The US has backed India amidst a flare-up of border tensions with China with a top diplomat describing Beijing's aggression as "not always rhetorical" and accusing it of continuing with its "provocative and disturbing behaviour" to try to shift the status quo. Alice G Wells, the senior US diplomat for South and Central Asia, said China's border tensions with India and Beijing's increasing assertiveness in the contested South China Sea have some correlation.
"The flare-ups on the border, I think, are a reminder that Chinese aggression is not always just rhetorical. And so whether it's on the South China Sea or whether it's along the border with India we continue to see provocations and disturbing behaviour by China that raises questions about how China seeks to use its growing power," Wells, the outgoing head of the South and Central Asia bureau in the US State Department, told reporters in a conference call on Wednesday. ''There's a method here to Chinese operations, and it is that constant aggression, the constant attempt to shift the norms, to shift what is the status quo. It has to be resisted,'' the senior US diplomat told the Atlantic Council think tank at a separate event held on Wednesday.
She was responding to a question on the recent flare-up on the India-China border. Wells retires from the State Department on May 22 after a 31-year-long career during which she headed the important South and Central Asia Bureau of the State Department for three years in the Trump administration. She also talked about China's aggressive behaviour in the strategic South China Sea. China claims sovereignty over all of the South China Sea. Vietnam, Malaysia, the Philippines, Brunei and Taiwan have counterclaims.

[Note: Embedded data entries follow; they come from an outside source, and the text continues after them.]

Relaxed structures: SrCuO2

The amount of Al in SrCuO2 was varied, by putting it in place of one Cu atom in cells of 48, 32 and 16 atoms. In each cell the atoms and the lattice relaxed.

SrCuO2 (P4/mmm), relaxed in PBEsol+D3(BJ) (GPAW):
{"group": "P4/mmm", "cell": {"a": 3.882, "c": 3.373}, "sites": [["Cu", "1d", 0.5, 0.5, 0.5], ["O", "2e", 0, 0.5, 0.5], ["Sr", "1a", 0, 0, 0]]}

Al substituting for Cu in SrCuO2 (P4/mmm), 8.33% Al, relaxed in r2SCAN (our DFT code):
{"group": "I4/mmm", "cell": {"a": 7.829, "c": 20.634}, "sites": [["Al", "2b", 0, 0, 0.5], ["Cu", "2a", 0, 0, 0], ["Cu", "4c", 0, 0.5, 0], ["Cu", "4e", 0, 0, 0.1677], ["Cu", "4e", 0, 0, 0.3348], ["Cu", "8g", 0, 0.5, 0.1664], ["O", "8i", 0, 0.2491, 0], ["O", "8j", 0, 0.2356, 0.5], ["O", "16n", 0, 0.25, 0.1671], ["O", "16n", 0, 0.25, 0.3344], ["Sr", "8f", 0.25, 0.25, 0.25], ["Sr", "16m", 0.2466, 0.2466, 0.0844]]}

Al substituting for Cu in SrCuO2 (P4/mmm), 8.33% Al, relaxed in PBEsol (our DFT code):
{"group": "I4/mmm", "cell": {"a": 7.786, "c": 20.491}, "sites": [["Al", "2a", 0, 0, 0], ["Cu", "2b", 0, 0, 0.5], ["Cu", "4c", 0, 0.5, 0], ["Cu", "4e", 0, 0, 0.1646], ["Cu", "4e", 0, 0, 0.3323], ["Cu", "8g", 0, 0.5, 0.1663], ["O", "8i", 0, 0.2379, 0], ["O", "8j", 0, 0.2494, 0.5], ["O", "16n", 0, 0.2499, 0.3328], ["O", "16n", 0, 0.25, 0.1655], ["Sr", "8f", 0.25, 0.25, 0.25], ["Sr", "16m", 0.2464, 0.2464, 0.4155]]}

Al substituting for Cu in SrCuO2 (P4/mmm), 8.33% Al, relaxed in HSE06 (our DFT code):
{"group": "I4/mmm", "cell": {"a": 7.852, "c": 20.588}, "sites": [["Al", "2b", 0, 0, 0.5], ["Cu", "2a", 0, 0, 0], ["Cu", "4c", 0, 0.5, 0], ["Cu", "4e", 0, 0, 0.1676], ["Cu", "4e", 0, 0, 0.3345], ["Cu", "8g", 0, 0.5, 0.1664], ["O", "8i", 0, 0.2434, 0], ["O", "8j", 0, 0.2336, 0.5], ["O", "16n", 0, 0.2502, 0.1671], ["O", "16n", 0, 0.2502, 0.3341], ["Sr", "8f", 0.25, 0.25, 0.25], ["Sr", "16m", 0.2471, 0.2471, 0.0839]]}

Al substituting for Cu in SrCuO2 (P4/mmm), 12.5% Al, relaxed in r2SCAN (our DFT code):
{"group": "I4/mmm", "cell": {"a": 7.837, "c": 13.742}, "sites": [["Al", "2b", 0, 0, 0.5], ["Cu", "2a", 0, 0, 0], ["Cu", "4c", 0, 0.5, 0], ["Cu", "4d", 0, 0.5, 0.25], ["Cu", "4e", 0, 0, 0.2541], ["O", "8i", 0, 0.2493, 0], ["O", "8j", 0, 0.2351, 0.5], ["O", "16n", 0, 0.2499, 0.2522], ["Sr", "16m", 0.2462, 0.2462, 0.126]]}

Al substituting for Cu in SrCuO2 (P4/mmm), 12.5% Al, relaxed in PBEsol (our DFT code):
{"group": "I4/mmm", "cell": {"a": 7.794, "c": 13.644}, "sites": [["Al", "2b", 0, 0, 0.5], ["Cu", "2a", 0, 0, 0], ["Cu", "4c", 0, 0.5, 0], ["Cu", "4d", 0, 0.5, 0.25], ["Cu", "4e", 0, 0, 0.2551], ["O", "8i", 0, 0.2495, 0], ["O", "8j", 0, 0.2373, 0.5], ["O", "16n", 0, 0.25, 0.2525], ["Sr", "16m", 0.2459, 0.2459, 0.126]]}

Al substituting for Cu in SrCuO2 (P4/mmm), 12.5% Al, relaxed in HSE06 (our DFT code):
{"group": "I4/mmm", "cell": {"a": 7.861, "c": 13.712}, "sites": [["Al", "2b", 0, 0, 0.5], ["Cu", "2a", 0, 0, 0], ["Cu", "4c", 0, 0.5, 0], ["Cu", "4d", 0, 0.5, 0.25], ["Cu", "4e", 0, 0, 0.2533], ["O", "8i", 0, 0.2432, 0], ["O", "8j", 0, 0.2334, 0.5], ["O", "16n", 0, 0.2501, 0.2518], ["Sr", "16m", 0.2468, 0.2468, 0.1256]]}

Al substituting for Cu in SrCuO2 (P4/mmm), 12.5% Al, relaxed in HISS (our DFT code):
{"group": "I4/mmm", "cell": {"a": 7.838, "c": 13.635}, "sites": [["Al", "2a", 0, 0, 0], ["Cu", "2b", 0, 0, 0.5], ["Cu", "4c", 0, 0.5, 0], ["Cu", "4d", 0, 0.5, 0.25], ["Cu", "4e", 0, 0, 0.2475], ["O", "8i", 0, 0.2321, 0], ["O", "8j", 0, 0.2376, 0.5], ["O", "16n", 0, 0.2507, 0.2485], ["Sr", "16m", 0.247, 0.247, 0.3751]]}

Al substituting for Cu in SrCuO2 (P4/mmm), 25% Al, relaxed in r2SCAN (our DFT code):
{"group": "I4/mmm", "cell": {"a": 7.874, "c": 6.835}, "sites": [["Al", "2a", 0, 0, 0], ["Cu", "2b", 0, 0, 0.5], ["Cu", "4c", 0, 0.5, 0], ["O", "8i", 0, 0.2328, 0], ["O", "8j", 0, 0.2495, 0.5], ["Sr", "8f", 0.25, 0.25, 0.25]]}

Al substituting for Cu in SrCuO2 (P4/mmm), 25% Al, relaxed in PBEsol (our DFT code):
{"group": "I4/mmm", "cell": {"a": 7.83, "c": 6.784}, "sites": [["Al", "2a", 0, 0, 0], ["Cu", "2b", 0, 0, 0.5], ["Cu", "4c", 0, 0.5, 0], ["O", "8i", 0, 0.235, 0], ["O", "8j", 0, 0.2497, 0.5], ["Sr", "8f", 0.25, 0.25, 0.25]]}

Al substituting for Cu in SrCuO2 (P4/mmm), 25% Al, relaxed in PBEsol+D3(BJ) (GPAW):
{"group": "I4/mmm", "cell": {"a": 7.817, "c": 6.685}, "sites": [["Al", "2a", 0, 0, 0], ["Cu", "2b", 0, 0, 0.5], ["Cu", "4c", 0, 0.5, 0], ["O", "8i", 0, 0.2354, 0], ["O", "8j", 0, 0.2499, 0.5], ["Sr", "8f", 0.25, 0.25, 0.25]]}

Al substituting for Cu in SrCuO2 (P4/mmm), 25% Al, relaxed in LAK (VASP):
{"group": "I4/mmm", "cell": {"a": 7.975, "c": 6.911}, "sites": [["Al", "2a", 0, 0, 0], ["Cu", "2b", 0, 0, 0.5], ["Cu", "4c", 0, 0.5, 0], ["O", "8i", 0, 0.2305, 0], ["O", "8j", 0, 0.25, 0.5], ["Sr", "8f", 0.25, 0.25, 0.25]]}

Al substituting for Cu in SrCuO2 (P4/mmm), 25% Al, relaxed in HSE06 (our DFT code):
{"group": "I4/mmm", "cell": {"a": 7.901, "c": 6.82}, "sites": [["Al", "2a", 0, 0, 0], ["Cu", "2b", 0, 0, 0.5], ["Cu", "4c", 0, 0.5, 0], ["O", "8i", 0, 0.2314, 0], ["O", "8j", 0, 0.2417, 0.5], ["Sr", "8f", 0.25, 0.25, 0.25]]}

Al substituting for Cu in SrCuO2 (P4/mmm), 25% Al, relaxed in HISS (our DFT code):
{"group": "I4/mmm", "cell": {"a": 7.886, "c": 6.781}, "sites": [["Al", "2a", 0, 0, 0], ["Cu", "2b", 0, 0, 0.5], ["Cu", "4c", 0, 0.5, 0], ["O", "8i", 0, 0.2308, 0], ["O", "8j", 0, 0.2362, 0.5], ["Sr", "8f", 0.25, 0.25, 0.25]]}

China is engaged in hotly contested territorial disputes in both the South China Sea and the East China Sea. Beijing has built up and militarised many of the islands and reefs it controls in the region. Both areas are stated to be rich in minerals, oil and other natural resources and are also vital to global trade. "And that is why you have seen a rallying of like-minded nations or whether it's .. through ASEAN or through other diplomatic groupings, the trilateral that the United States has with Japan and India, the quadrilateral with Australia, the conversations that are taking place globally as to how we can reinforce the principles of the post-World War II economic order that has supported free and open trade that help lift all boats, including the Chinese boat," Wells said.

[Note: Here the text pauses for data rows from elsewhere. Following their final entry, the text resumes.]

Relaxed structures: CdZn3O4

In CdZn3O4, one O atom in 24 (site 3 of 8) was replaced by N, F or P. All runs used one cell of 48 atoms, in which the atoms and the lattice relaxed.

N substituting for O (site 3 of 8) in CdZn3O4 (P3m1), 1 in 24, spin-polarized, relaxed in r2SCAN:
{"group": "P31m", "cell": {"a": 5.712, "c": 21.756}, "sites": [["Cd", "1a", 0, 0, 0.8685], ["Cd", "2b", "1/3", "2/3", 0.8686], ["Cd", "3c", 0, 0.3331, 0.2506], ["N", "1a", 0, 0, 0.5298], ["O", "1a", 0, 0, 0.031], ["O", "1a", 0, 0, 0.2959], ["O", "1a", 0, 0, 0.7672], ["O", "2b", "1/3", "2/3", 0.031], ["O", "2b", "1/3", "2/3", 0.2957], ["O", "2b", "1/3", "2/3", 0.5296], ["O", "2b", "1/3", "2/3", 0.7673], ["O", "3c", 0, 0.3332, 0.9138], ["O", "3c", 0, 0.3333, 0.1493], ["O", "3c", 0, 0.334, 0.649], ["O", "3c", 0, 0.335, 0.4124], ["Zn", "1a", 0, 0, 0.1211], ["Zn", "1a", 0, 0, 0.3854], ["Zn", "1a", 0, 0, 0.6196], ["Zn", "2b", "1/3", "2/3", 0.1211], ["Zn", "2b", "1/3", "2/3", 0.3851], ["Zn", "2b", "1/3", "2/3", 0.6203], ["Zn", "3c", 0, 0.3265, 0.5034], ["Zn", "3c", 0, 0.3333, 0.0031], ["Zn", "3c", 0, 0.3335, 0.7391]]}

N substituting for O (site 3 of 8) in CdZn3O4 (P3m1), 1 in 24, spin-polarized, relaxed in PBE:
{"group": "P31m", "cell": {"a": 5.794, "c": 22.042}, "sites": [["Cd", "1a", 0, 0, 0.8689], ["Cd", "2b", "1/3", "2/3", 0.8689], ["Cd", "3c", 0, 0.333, 0.2507], ["N", "1a", 0, 0, 0.5299], ["O", "1a", 0, 0, 0.031], ["O", "1a", 0, 0, 0.2954], ["O", "1a", 0, 0, 0.7677], ["O", "2b", "1/3", "2/3", 0.031], ["O", "2b", "1/3", "2/3", 0.2951], ["O", "2b", "1/3", "2/3", 0.5296], ["O", "2b", "1/3", "2/3", 0.7678], ["O", "3c", 0, 0.3333, 0.9136], ["O", "3c", 0, 0.3333, 0.1495], ["O", "3c", 0, 0.3344, 0.6493], ["O", "3c", 0, 0.335, 0.412], ["Zn", "1a", 0, 0, 0.1212], ["Zn", "1a", 0, 0, 0.3849], ["Zn", "1a", 0, 0, 0.6191], ["Zn", "2b", "1/3", "2/3", 0.1212], ["Zn", "2b", "1/3", "2/3", 0.3846], ["Zn", "2b", "1/3", "2/3", 0.6206], ["Zn", "3c", 0, 0.3247, 0.5033], ["Zn", "3c", 0, 0.3333, 0.0028], ["Zn", "3c", 0, 0.3333, 0.7395]]}

F substituting for O (site 3 of 8) in CdZn3O4 (P3m1), 1 in 24, relaxed in r2SCAN:
{"group": "P31m", "cell": {"a": 5.74, "c": 21.792}, "sites": [["Cd", "1a", 0, 0, 0.8677], ["Cd", "2b", "1/3", "2/3", 0.8693], ["Cd", "3c", 0, 0.3316, 0.2486], ["F", "1a", 0, 0, 0.5312], ["O", "1a", 0, 0, 0.0302], ["O", "1a", 0, 0, 0.296], ["O", "1a", 0, 0, 0.7637], ["O", "2b", "1/3", "2/3", 0.03], ["O", "2b", "1/3", "2/3", 0.2946], ["O", "2b", "1/3", "2/3", 0.5332], ["O", "2b", "1/3", "2/3", 0.7656], ["O", "3c", 0, 0.3316, 0.9131], ["O", "3c", 0, 0.3333, 0.1482], ["O", "3c", 0, 0.3334, 0.6483], ["O", "3c", 0, 0.3334, 0.4138], ["Zn", "1a", 0, 0, 0.1199], ["Zn", "1a", 0, 0, 0.3839], ["Zn", "1a", 0, 0, 0.6334], ["Zn", "2b", "1/3", "2/3", 0.1198], ["Zn", "2b", "1/3", "2/3", 0.382], ["Zn", "2b", "1/3", "2/3", 0.6256], ["Zn", "3c", 0, 0.3329, 0.0023], ["Zn", "3c", 0, 0.3361, 0.7418], ["Zn", "3c", 0, 0.3654, 0.5013]]}

F substituting for O (site 3 of 8) in CdZn3O4 (P3m1), 1 in 24, relaxed in PBE:
{"group": "P31m", "cell": {"a": 5.824, "c": 22.092}, "sites": [["Cd", "1a", 0, 0, 0.8688], ["Cd", "2b", "1/3", "2/3", 0.8701], ["Cd", "3c", 0, 0.3312, 0.2486], ["F", "1a", 0, 0, 0.5309], ["O", "1a", 0, 0, 0.0302], ["O", "1a", 0, 0, 0.2954], ["O", "1a", 0, 0, 0.7652], ["O", "2b", "1/3", "2/3", 0.0301], ["O", "2b", "1/3", "2/3", 0.2935], ["O", "2b", "1/3", "2/3", 0.5329], ["O", "2b", "1/3", "2/3", 0.7668], ["O", "3c", 0, 0.332, 0.9131], ["O", "3c", 0, 0.3333, 0.1484], ["O", "3c", 0, 0.3334, 0.6489], ["O", "3c", 0, 0.3339, 0.4129], ["Zn", "1a", 0, 0, 0.12], ["Zn", "1a", 0, 0, 0.3833], ["Zn", "1a", 0, 0, 0.6336], ["Zn", "2b", "1/3", "2/3", 0.12], ["Zn", "2b", "1/3", "2/3", 0.3809], ["Zn", "2b", "1/3", "2/3", 0.6254], ["Zn", "3c", 0, 0.333, 0.0024], ["Zn", "3c", 0, 0.3359, 0.7425], ["Zn", "3c", 0, 0.3681, 0.5002]]}

P substituting for O (site 3 of 8) in CdZn3O4 (P3m1), 1 in 24, spin-polarized, relaxed in r2SCAN:
{"group": "P31m", "cell": {"a": 5.751, "c": 21.992}, "sites": [["Cd", "1a", 0, 0, 0.8688], ["Cd", "2b", "1/3", "2/3", 0.8731], ["Cd", "3c", 0, 0.325, 0.2474], ["O", "1a", 0, 0, 0.031], ["O", "1a", 0, 0, 0.2963], ["O", "1a", 0, 0, 0.7683], ["O", "2b", "1/3", "2/3", 0.0308], ["O", "2b", "1/3", "2/3", 0.2888], ["O", "2b", "1/3", "2/3", 0.5312], ["O", "2b", "1/3", "2/3", 0.7729], ["O", "3c", 0, 0.3287, 0.9155], ["O", "3c", 0, 0.3328, 0.1473], ["O", "3c", 0, 0.344, 0.6552], ["O", "3c", 0, 0.3448, 0.4068], ["P", "1a", 0, 0, 0.5319], ["Zn", "1a", 0, 0, 0.1197], ["Zn", "1a", 0, 0, 0.3854], ["Zn", "1a", 0, 0, 0.6346], ["Zn", "2b", "1/3", "2/3", 0.12], ["Zn", "2b", "1/3", "2/3", 0.3765], ["Zn", "2b", "1/3", "2/3", 0.6236], ["Zn", "3c", 0, 0.3323, 0.0038], ["Zn", "3c", 0, 0.34, 0.7443], ["Zn", "3c", 0, 0.3735, 0.4958]]}

P substituting for O (site 3 of 8) in CdZn3O4 (P3m1), 1 in 24, spin-polarized, relaxed in PBE:
{"group": "P31m", "cell": {"a": 5.836, "c": 22.263}, "sites": [["Cd", "1a", 0, 0, 0.8697], ["Cd", "2b", "1/3", "2/3", 0.8731], ["Cd", "3c", 0, 0.3262, 0.2476], ["O", "1a", 0, 0, 0.0309], ["O", "1a", 0, 0, 0.2953], ["O", "1a", 0, 0, 0.7691], ["O", "2b", "1/3", "2/3", 0.0308], ["O", "2b", "1/3", "2/3", 0.2887], ["O", "2b", "1/3", "2/3", 0.5312], ["O", "2b", "1/3", "2/3", 0.7729], ["O", "3c", 0, 0.3298, 0.9151], ["O", "3c", 0, 0.3328, 0.1475], ["O", "3c", 0, 0.3432, 0.6551], ["O", "3c", 0, 0.3441, 0.4068], ["P", "1a", 0, 0, 0.5317], ["Zn", "1a", 0, 0, 0.1198], ["Zn", "1a", 0, 0, 0.3846], ["Zn", "1a", 0, 0, 0.634], ["Zn", "2b", "1/3", "2/3", 0.1202], ["Zn", "2b", "1/3", "2/3", 0.3765], ["Zn", "2b", "1/3", "2/3", 0.6241], ["Zn", "3c", 0, 0.3325, 0.0036], ["Zn", "3c", 0, 0.3393, 0.7446], ["Zn", "3c", 0, 0.3721, 0.4959]]}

"What we want to see is an international system that provides benefit to everyone and not a system in which there is a suzerainty to China. I think in this instance, the border disputes are a reminder of the threat posed by China," the top American diplomat said. On May 5, around 250 Indian and Chinese army personnel clashed with iron rods, sticks, and even resorted to stone-pelting in the Pangong Tso lake area in which soldiers on both sides sustained injuries.

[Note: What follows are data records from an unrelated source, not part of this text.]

Relaxed point defects in Ga4SbAs3 (P-43m)

Each is one defect in a periodic cell, named by the atoms that it adds and removes. Nearby atoms may have rearranged, and its site needn't be the most stable one. Unless it was free, the lattice is the bulk crystal's, which may come from another functional.

One Sb vacancy (As36Ga48Sb11, charge +3), relaxed in r2SCAN+rVV10:
95
Lattice="5.7641 11.5282 5.7641 5.7641 5.7641 -11.5282 -5.7641 11.5282 -5.7641" pbc="T T T"
As 0.044 14.416 -14.404
Ga 1.489 15.818 -12.968
As 2.881 8.648 -11.483
Sb 0.009 11.536 -11.512
As -2.872 14.419 -11.529
As 2.888 14.405 -11.516
Sb 0.004 17.288 -11.493
As 2.881 20.17 -11.519
Sb 5.766 23.033 -11.522
Ga 4.286 10.089 -10.051
Ga 1.495 13.031 -10.024
Ga -1.491 15.799 -10.026
Ga 4.268 15.817 -10.032
Ga 1.495 18.793 -10.021
Ga 4.268 21.568 -10.032
Ga 7.245 24.509 -10.045
As 8.634 17.252 -8.656
As 2.889 5.806 -8.644
As 5.723 8.643 -8.648
As 0 8.655 -8.635
As 2.886 11.528 -8.642
As -2.879 11.571 -8.637
As 0.009 14.422 -8.634
As 5.757 14.41 -8.648
As 2.882 17.295 -8.64
As 0.004 20.178 -8.646
As 5.758 20.172 -8.64
As 2.884 23.054 -8.647
Ga 1.508 10.035 -7.259
Ga 4.271 13.031 -7.252
Ga 4.259 18.794 -7.256
Ga 1.489 21.569 -7.263
Ga 7.241 21.576 -7.27
Ga 4.256 24.536 -7.253
Ga 4.29 7.247 -7.204
Ga 7.276 10.043 -7.248
Ga -1.436 13.014 -7.242
Ga 1.5 15.817 -7.242
Ga 7.199 15.821 -7.247
Sb 0.016 5.772 -5.753
As 2.895 8.656 -5.758
Sb 0.037 11.523 -5.762
Sb 5.765 11.528 -5.781
As -2.882 14.409 -5.806
As 2.884 14.413 -5.76
As 8.642 14.414 -5.808
Sb -0.014 17.293 -5.761
Sb 5.733 17.299 -5.757
As 2.871 20.178 -5.763
As -2.875 8.648 -5.719
Ga 1.509 7.266 -4.272
Ga -1.436 10.051 -4.279
Ga 4.287 10.052 -4.267
Ga 1.508 13.028 -4.271
Ga 7.247 13.009 -4.264
Ga -1.482 15.808 -4.254
Ga 4.262 15.804 -4.272
Ga 1.5 18.777 -4.277
Ga 7.208 18.775 -4.28
Ga 4.268 21.553 -4.285
Ga -4.073 13.21 -4.076
Ga 9.853 15.618 -4.094
As 0.048 2.883 -2.883
As -2.869 5.765 -2.87
As 2.892 5.765 -2.881
As 0.016 8.641 -2.879
As -2.863 11.487 -2.867
As 2.889 11.531 -2.884
As 0.01 14.406 -2.883
As 5.763 14.412 -2.892
As 2.878 17.29 -2.876
As -0.046 20.181 -2.881
Ga 1.672 21.382 -1.672
Ga 1.482 4.326 -1.482
Ga -1.49 7.277 -1.494
Ga 4.281 7.266 -1.494
Ga 1.5 10.051 -1.497
Ga 4.271 13.029 -1.504
Ga -1.467 13.051 -1.47
Ga 1.493 15.805 -1.493
Ga 7.241 15.788 -1.496
Ga -1.48 18.743 -1.479
Ga 4.277 18.772 -1.508
Sb 0.005 5.799 0.002
As 2.882 8.645 -0.006
Sb 0.005 11.516 0.003
Sb 5.767 11.535 -0.027
As 2.887 14.409 -0.004
Ga 4.279 10.057 1.439
Ga 7.249 13.01 1.443
Ga 1.497 7.28 1.496
Ga 1.473 13.052 1.474
Ga 4.26 15.81 1.477
As 2.876 5.764 2.875
Ga 4.071 13.217 4.07

Ga in place of one As atom (As35Ga49Sb12, charge -2), relaxed in r2SCAN+rVV10:
96
Lattice="5.7641 11.5282 5.7641 5.7641 5.7641 -11.5282 -5.7641 11.5282 -5.7641" pbc="T T T"
Ga 1.457 18.847 -15.752
As 2.879 11.532 -14.402
As 2.887 23.064 -14.391
Ga 1.485 15.827 -13.02
Ga 4.24 18.78 -13.02
As 2.89 8.665 -11.528
Sb 0.017 11.529 -11.53
Sb 5.729 11.519 -11.521
As 2.874 14.415 -11.532
Sb -0.04 17.292 -11.538
Sb 5.759 17.295 -11.531
As 2.872 20.196 -11.527
Sb 5.747 23.059 -11.525
Ga 1.482 18.778 -10.07
Ga 4.313 9.985 -9.971
Ga 1.499 13.029 -10.026
Ga -1.477 15.808 -10.026
Ga 4.272 15.802 -10.039
Ga 7.247 18.778 -10.032
Ga 4.261 21.548 -10.04
As 2.883 11.536 -8.661
As 0.007 14.404 -8.653
As 2.88 5.743 -8.614
As 0.018 8.64 -8.646
Ga 5.764 8.632 -8.647
As -2.862 11.526 -8.646
As 5.764 14.403 -8.644
As 2.878 17.293 -8.65
As 5.764 20.18 -8.646
As 2.884 23.062 -8.649
As 5.762 25.936 -8.648
Ga 4.301 7.319 -7.31
Ga 7.207 9.987 -7.324
Ga -1.471 13.033 -7.26
Ga 1.49 15.799 -7.262
Ga 7.253 15.8 -7.255
Ga 4.28 18.78 -7.261
Ga 7.262 21.547 -7.255
Ga 1.489 21.571 -7.262
Ga 1.519 10.045 -7.246
Ga 4.278 12.999 -7.244
Ga 10.045 18.776 -7.226
Ga 4.273 24.55 -7.247
As 2.879 2.884 -5.752
As -2.874 8.646 -5.77
Sb -5.723 11.523 -5.758
Sb -0.003 11.518 -5.77
Sb 5.797 11.519 -5.761
As -2.872 14.38 -5.783
As 2.883 14.408 -5.761
As 8.652 14.407 -5.759
Sb -0.001 17.279 -5.77
Sb 5.766 17.289 -5.758
As 2.889 20.171 -5.769
Sb 0.007 5.763 -5.744
As 2.873 8.617 -5.74
Ga -1.483 10.037 -4.262
Ga 4.27 10.046 -4.295
Ga 1.478 13.02 -4.277
Ga 7.23 13.031 -4.27
Ga -1.519 15.806 -4.285
Ga 4.273 15.801 -4.273
Ga 10.037 15.826 -4.282
Ga 1.489 18.774 -4.292
Ga 7.286 18.775 -4.277
Ga 4.288 21.568 -4.279
Ga 1.489 7.27 -4.249
As 0.001 2.877 -2.874
As 2.877 5.759 -2.874
As -0.005 8.642 -2.875
As 5.767 8.646 -2.889
As -2.883 11.513 -2.911
As 2.876 11.524 -2.881
As -0.014 14.409 -2.881
As 5.748 14.41 -2.858
As 2.882 17.29 -2.88
As 0.021 20.17 -2.896
Ga 1.488 4.282 -1.465
Ga -1.481 7.265 -1.484
Ga 4.276 7.26 -1.495
Ga 1.482 10.04 -1.493
Ga 4.259 13.017 -1.488
Ga 1.474 15.808 -1.489
Ga 7.245 15.803 -1.492
Ga -1.49 18.797 -1.514
Ga 4.285 18.782 -1.489
Ga 1.487 21.571 -1.503
As 2.876 8.644 0.001
Sb 5.761 11.525 0.001
As 2.871 14.408 0.007
Ga 1.485 7.233 1.482
Ga 4.272 10.035 1.49
Ga 7.256 13.017 1.495
Ga 4.269 15.806 1.497
Ga 1.489 18.784 1.483
As 2.89 11.525 2.889

Ga in place of one Sb atom (As36Ga49Sb11, charge -2), relaxed in r2SCAN+rVV10:
96
Lattice="5.7641 11.5282 5.7641 5.7641 5.7641 -11.5282 -5.7641 11.5282 -5.7641" pbc="T T T"
Ga 1.35 18.661 -15.94
As 2.854 17.311 -14.436
Ga 1.489 15.803 -13.048
Sb 5.764 11.513 -11.526
As 2.877 14.412 -11.531
Sb 0.002 17.294 -11.54
Sb 5.764 17.304 -11.526
As 2.882 20.178 -11.535
Sb 5.762 23.064 -11.527
Ga 5.765 28.806 -11.525
Ga -1.491 15.812 -10.051
Ga 4.265 10.024 -10.03
Ga 1.482 13.02 -10.044
Ga 4.274 15.804 -10.046
Ga 1.485 18.785 -10.049
Ga 4.272 21.574 -10.041
As 5.779 8.63 -8.663
As 5.743 25.956 -8.668
As 2.879 11.533 -8.642
As -0.004 14.41 -8.649
As 5.765 14.412 -8.645
As 2.885 17.294 -8.647
As 5.771 20.178 -8.648
As 2.882 23.062 -8.64
Ga 4.269 7.267 -7.276
Ga 1.477 10.05 -7.253
Ga 7.235 10.036 -7.272
Ga -1.515 13.031 -7.258
Ga 4.275 13.022 -7.253
Ga 1.484 15.807 -7.261
Ga 7.278 15.802 -7.261
Ga 4.281 18.788 -7.251
Ga 4.292 24.567 -7.261
Ga 1.49 21.575 -7.249
Ga 7.272 21.561 -7.241
As 2.876 8.646 -5.765
Sb -0.016 11.53 -5.76
Sb 5.768 11.528 -5.755
As 2.88 14.413 -5.761
Sb 0.006 17.292 -5.758
Sb 5.777 17.29 -5.762
As 2.889 20.174 -5.759
As 8.668 20.156 -5.776
Sb 5.764 23.049 -5.771
As -2.903 14.393 -5.748
As 8.664 14.428 -5.742
Ga 10.156 15.941 -4.397
Ga 1.481 7.258 -4.279
Ga -1.524 10.039 -4.274
Ga 4.265 10.042 -4.279
Ga 1.477 13.021 -4.278
Ga 7.264 13.039 -4.286
Ga -1.51 15.799 -4.293
Ga 4.279 15.811 -4.273
Ga 1.477 18.802 -4.263
Ga 7.276 18.796 -4.268
Ga 4.268 21.59 -4.264
As 2.883 5.769 -2.884
As -0.006 8.649 -2.884
As 5.765 8.649 -2.881
As 2.879 11.53 -2.877
As -0.009 14.414 -2.88
As 5.768 14.412 -2.873
As -2.878 17.292 -2.876
As 2.887 17.298 -2.881
As 8.659 17.28 -2.891
As 0.02 20.192 -2.863
As 5.761 20.173 -2.886
As 2.871 23.043 -2.868
Ga 1.497 4.261 -1.498
Ga -1.488 7.25 -1.487
Ga 4.274 7.257 -1.488
Ga 1.481 10.042 -1.488
Ga -1.509 13.002 -1.509
Ga 4.277 13.024 -1.482
Ga 1.486 15.812 -1.49
Ga 7.264 15.827 -1.494
Ga -1.496 18.812 -1.495
Ga 4.267 18.803 -1.472
Ga 1.365 21.706 -1.372
As 2.881 8.647 0.002
Sb 5.764 11.526 0.014
As 2.878 14.413 0.008
As 8.64 14.408 -0.001
Sb 5.754 17.285 0.003
As 2.858 20.192 -0.02
Ga 1.483 7.248 1.484
Ga 4.265 10.037 1.514
Ga 1.507 13.001 1.508
Ga 7.259 13.031 1.513
Ga 4.285 15.796 1.507
Ga 1.491 18.81 1.492
As 2.911 11.546 2.912
As 5.75 14.393 2.905
As 2.877 17.293 2.879
Ga 4.413 12.896 4.411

In a separate incident, nearly 150 Indian and Chinese military personnel were engaged in a face-off near Naku La Pass in the Sikkim sector on May 9. At least 10 soldiers from both sides sustained injuries in the incident, according to sources. The troops of India and China were engaged in a 73-day stand-off in Doklam tri-junction in 2017. The India-China border dispute covers the 3,488-km-long Line of Actual Control, the de-facto border between the two countries. China claims Arunachal Pradesh as part of southern Tibet while India contests it. Both sides have emphasised that pending the final resolution of the boundary issue, it is necessary to maintain peace and tranquillity in the border areas.